- **What the task requires**: The complete listing, repeated precisely, must form the answer.

- **Data section**:
----

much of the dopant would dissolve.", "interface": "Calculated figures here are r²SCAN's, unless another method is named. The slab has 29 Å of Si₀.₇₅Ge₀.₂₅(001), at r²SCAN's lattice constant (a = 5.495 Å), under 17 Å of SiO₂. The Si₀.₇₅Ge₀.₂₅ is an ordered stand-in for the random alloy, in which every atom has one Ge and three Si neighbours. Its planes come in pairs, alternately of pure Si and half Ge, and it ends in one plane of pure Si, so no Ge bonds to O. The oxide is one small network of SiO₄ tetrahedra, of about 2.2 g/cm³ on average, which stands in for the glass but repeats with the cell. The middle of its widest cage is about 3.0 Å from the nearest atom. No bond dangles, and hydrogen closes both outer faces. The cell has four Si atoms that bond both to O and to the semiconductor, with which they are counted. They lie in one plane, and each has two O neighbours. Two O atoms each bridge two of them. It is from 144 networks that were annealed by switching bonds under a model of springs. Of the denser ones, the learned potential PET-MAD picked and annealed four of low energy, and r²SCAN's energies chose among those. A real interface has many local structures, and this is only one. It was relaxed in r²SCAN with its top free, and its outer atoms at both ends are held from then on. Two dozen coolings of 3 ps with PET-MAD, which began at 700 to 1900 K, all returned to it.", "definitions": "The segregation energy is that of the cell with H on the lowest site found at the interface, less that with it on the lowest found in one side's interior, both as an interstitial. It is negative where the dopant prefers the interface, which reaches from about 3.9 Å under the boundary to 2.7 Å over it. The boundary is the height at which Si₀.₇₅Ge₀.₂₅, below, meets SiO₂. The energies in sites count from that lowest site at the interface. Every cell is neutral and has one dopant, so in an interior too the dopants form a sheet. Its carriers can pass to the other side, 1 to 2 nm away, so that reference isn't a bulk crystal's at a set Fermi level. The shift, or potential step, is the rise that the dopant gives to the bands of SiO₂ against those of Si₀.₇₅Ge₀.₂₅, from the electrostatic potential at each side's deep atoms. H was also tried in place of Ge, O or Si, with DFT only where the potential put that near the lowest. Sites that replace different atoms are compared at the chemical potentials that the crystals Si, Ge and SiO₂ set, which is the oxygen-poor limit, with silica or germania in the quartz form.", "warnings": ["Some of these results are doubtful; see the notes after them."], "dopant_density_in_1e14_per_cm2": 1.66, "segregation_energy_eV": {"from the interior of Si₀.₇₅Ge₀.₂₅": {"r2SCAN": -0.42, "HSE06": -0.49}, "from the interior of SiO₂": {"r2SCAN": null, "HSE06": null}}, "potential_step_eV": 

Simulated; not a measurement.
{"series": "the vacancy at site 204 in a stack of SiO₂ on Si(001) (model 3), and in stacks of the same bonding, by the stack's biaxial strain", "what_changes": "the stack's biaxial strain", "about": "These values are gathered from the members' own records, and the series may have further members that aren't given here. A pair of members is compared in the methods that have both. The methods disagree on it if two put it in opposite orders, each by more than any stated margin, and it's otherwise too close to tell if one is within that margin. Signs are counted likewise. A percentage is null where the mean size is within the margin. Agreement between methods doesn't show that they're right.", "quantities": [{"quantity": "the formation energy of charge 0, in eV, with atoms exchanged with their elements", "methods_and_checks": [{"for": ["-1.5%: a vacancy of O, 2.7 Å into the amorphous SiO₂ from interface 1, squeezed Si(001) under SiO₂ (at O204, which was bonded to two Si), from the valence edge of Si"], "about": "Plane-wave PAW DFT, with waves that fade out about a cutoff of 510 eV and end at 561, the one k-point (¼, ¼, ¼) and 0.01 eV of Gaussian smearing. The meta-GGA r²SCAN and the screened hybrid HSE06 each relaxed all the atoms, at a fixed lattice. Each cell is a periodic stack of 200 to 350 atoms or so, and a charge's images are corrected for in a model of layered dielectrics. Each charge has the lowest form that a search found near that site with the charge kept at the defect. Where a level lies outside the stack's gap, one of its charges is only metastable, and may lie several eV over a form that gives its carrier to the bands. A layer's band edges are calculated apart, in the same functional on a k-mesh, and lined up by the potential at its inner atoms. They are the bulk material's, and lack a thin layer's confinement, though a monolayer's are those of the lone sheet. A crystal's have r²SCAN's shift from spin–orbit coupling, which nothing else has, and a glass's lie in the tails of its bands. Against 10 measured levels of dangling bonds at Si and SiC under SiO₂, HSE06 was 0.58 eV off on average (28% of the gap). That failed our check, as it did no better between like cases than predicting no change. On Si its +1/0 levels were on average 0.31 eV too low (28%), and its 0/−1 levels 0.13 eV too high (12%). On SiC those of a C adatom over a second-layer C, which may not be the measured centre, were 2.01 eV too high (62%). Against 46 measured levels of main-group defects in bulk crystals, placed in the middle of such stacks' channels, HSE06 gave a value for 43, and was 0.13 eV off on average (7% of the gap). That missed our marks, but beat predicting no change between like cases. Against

----

- **Output for this task**:
much of the dopant would dissolve.", "interface": "Calculated figures here are r²SCAN's, unless another method is named. The slab has 29 Å of Si₀.₇₅Ge₀.₂₅(001), at r²SCAN's lattice constant (a = 5.495 Å), under 17 Å of SiO₂. The Si₀.₇₅Ge₀.₂₅ is an ordered stand-in for the random alloy, in which every atom has one Ge and three Si neighbours. Its planes come in pairs, alternately of pure Si and half Ge, and it ends in one plane of pure Si, so no Ge bonds to O. The oxide is one small network of SiO₄ tetrahedra, of about 2.2 g/cm³ on average, which stands in for the glass but repeats with the cell. The middle of its widest cage is about 3.0 Å from the nearest atom. No bond dangles, and hydrogen closes both outer faces. The cell has four Si atoms that bond both to O and to the semiconductor, with which they are counted. They lie in one plane, and each has two O neighbours. Two O atoms each bridge two of them. It is from 144 networks that were annealed by switching bonds under a model of springs. Of the denser ones, the learned potential PET-MAD picked and annealed four of low energy, and r²SCAN's energies chose among those. A real interface has many local structures, and this is only one. It was relaxed in r²SCAN with its top free, and its outer atoms at both ends are held from then on. Two dozen coolings of 3 ps with PET-MAD, which began at 700 to 1900 K, all returned to it.", "definitions": "The segregation energy is that of the cell with H on the lowest site found at the interface, less that with it on the lowest found in one side's interior, both as an interstitial. It is negative where the dopant prefers the interface, which reaches from about 3.9 Å under the boundary to 2.7 Å over it. The boundary is the height at which Si₀.₇₅Ge₀.₂₅, below, meets SiO₂. The energies in sites count from that lowest site at the interface. Every cell is neutral and has one dopant, so in an interior too the dopants form a sheet. Its carriers can pass to the other side, 1 to 2 nm away, so that reference isn't a bulk crystal's at a set Fermi level. The shift, or potential step, is the rise that the dopant gives to the bands of SiO₂ against those of Si₀.₇₅Ge₀.₂₅, from the electrostatic potential at each side's deep atoms. H was also tried in place of Ge, O or Si, with DFT only where the potential put that near the lowest. Sites that replace different atoms are compared at the chemical potentials that the crystals Si, Ge and SiO₂ set, which is the oxygen-poor limit, with silica or germania in the quartz form.", "warnings": ["Some of these results are doubtful; see the notes after them."], "dopant_density_in_1e14_per_cm2": 1.66, "segregation_energy_eV": {"from the interior of Si₀.₇₅Ge₀.₂₅": {"r2SCAN": -0.42, "HSE06": -0.49}, "from the interior of SiO₂": {"r2SCAN": null, "HSE06": null}}, "potential_step_eV": 

Simulated; not a measurement.
{"series": "the vacancy at site 204 in a stack of SiO₂ on Si(001) (model 3), and in stacks of the same bonding, by the stack's biaxial strain", "what_changes": "the stack's biaxial strain", "about": "These values are gathered from the members' own records, and the series may have further members that aren't given here. A pair of members is compared in the methods that have both. The methods disagree on it if two put it in opposite orders, each by more than any stated margin, and it's otherwise too close to tell if one is within that margin. Signs are counted likewise. A percentage is null where the mean size is within the margin. Agreement between methods doesn't show that they're right.", "quantities": [{"quantity": "the formation energy of charge 0, in eV, with atoms exchanged with their elements", "methods_and_checks": [{"for": ["-1.5%: a vacancy of O, 2.7 Å into the amorphous SiO₂ from interface 1, squeezed Si(001) under SiO₂ (at O204, which was bonded to two Si), from the valence edge of Si"], "about": "Plane-wave PAW DFT, with waves that fade out about a cutoff of 510 eV and end at 561, the one k-point (¼, ¼, ¼) and 0.01 eV of Gaussian smearing. The meta-GGA r²SCAN and the screened hybrid HSE06 each relaxed all the atoms, at a fixed lattice. Each cell is a periodic stack of 200 to 350 atoms or so, and a charge's images are corrected for in a model of layered dielectrics. Each charge has the lowest form that a search found near that site with the charge kept at the defect. Where a level lies outside the stack's gap, one of its charges is only metastable, and may lie several eV over a form that gives its carrier to the bands. A layer's band edges are calculated apart, in the same functional on a k-mesh, and lined up by the potential at its inner atoms. They are the bulk material's, and lack a thin layer's confinement, though a monolayer's are those of the lone sheet. A crystal's have r²SCAN's shift from spin–orbit coupling, which nothing else has, and a glass's lie in the tails of its bands. Against 10 measured levels of dangling bonds at Si and SiC under SiO₂, HSE06 was 0.58 eV off on average (28% of the gap). That failed our check, as it did no better between like cases than predicting no change. On Si its +1/0 levels were on average 0.31 eV too low (28%), and its 0/−1 levels 0.13 eV too high (12%). On SiC those of a C adatom over a second-layer C, which may not be the measured centre, were 2.01 eV too high (62%). Against 46 measured levels of main-group defects in bulk crystals, placed in the middle of such stacks' channels, HSE06 gave a value for 43, and was 0.13 eV off on average (7% of the gap). That missed our marks, but beat predicting no change between like cases. Against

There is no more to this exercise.